[[ TEXT PROVIDED open ]]
Saturday, November 23, 2019

November 23, 2019
Republicans are thrashing about, attempting to obscure the obvious, that Trump has committed an impeachable offense.  Among other ploys, they have seized on a statement by Ambassador Sondland to prove that Trump did not propose a corrupt bargain with Ukraine.  Here is Sondland’s testimony: In a September 9 telephone call, Trump said, “I want nothing. I want nothing. I want no quid pro quo. Tell Zelenskiy — President Zelenskiy to do the right thing,[87] ” 
Is “quid pro quo” part of Donald Trump’s usual discourse?  That alone should make one suspicious that the statement was not to be taken as the truth.  Add the fact that the conversation took place after the phone conversation in which Trump asked Zelinsky to give him political dirt (July 25), after the whistleblower’s initial complaint about the call was made known to the White House,[88] and after the whistleblower’s formal complaint was filed (August 12).  The Trump statement was an attempt at coverup by a man who knew he was in trouble.
[[ TEXT PROVIDED closed ]]
TASK REQUIREMENTS:
Decide whether each of these statements agrees with the text on Sondland's testimony, answering yes or no and quoting the deciding words of the text exactly for each.
1. The telephone call in Sondland's testimony took place on September 9.
2. The whistleblower's formal complaint was filed on July 25.
3. The text describes the Trump statement as an attempt at coverup.
[[ ENTRIES SUPPLIED open ]]
Relaxed structures: Sc2AlN3

Films of Sc2AlN3 with (10-10) faces were cut to different thicknesses. Each has the bulk's composition, and bare surfaces. Indices refer to the conventional cell of the ordered crystal (P-3m1). On the cubic axes of the simpler crystal in which Sc and Al aren't told apart, (10-10) is of the type {211}. The in-plane lattice was held at the bulk's, and all atoms relaxed.

The (10-10) surface of Sc2AlN3 (P-3m1), 5.4 Å film, relaxed in PBE (GPAW):
12
Lattice="3.101 0 0 0 7.5392 0 0 0 17.4821" pbc="T T F"
N 0 3.902 6.363
Sc 0 5.91 6.841
Al 1.551 3.581 7.276
N 1.551 7.174 7.376
Sc 0 1.14 8.009
N 1.551 2.352 8.627
N 0 5.187 8.855
Sc 1.551 6.399 9.473
N 0 0.365 10.107
Al 0 3.958 10.206
Sc 1.551 1.629 10.641
N 1.551 3.637 11.119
[[ ENTRIES SUPPLIED closed ]]
EXERCISE SOLUTION:
1. Yes: "In a September 9 telephone call"
2. No: "the whistleblower’s formal complaint was filed (August 12)"
3. Yes: "The Trump statement was an attempt at coverup"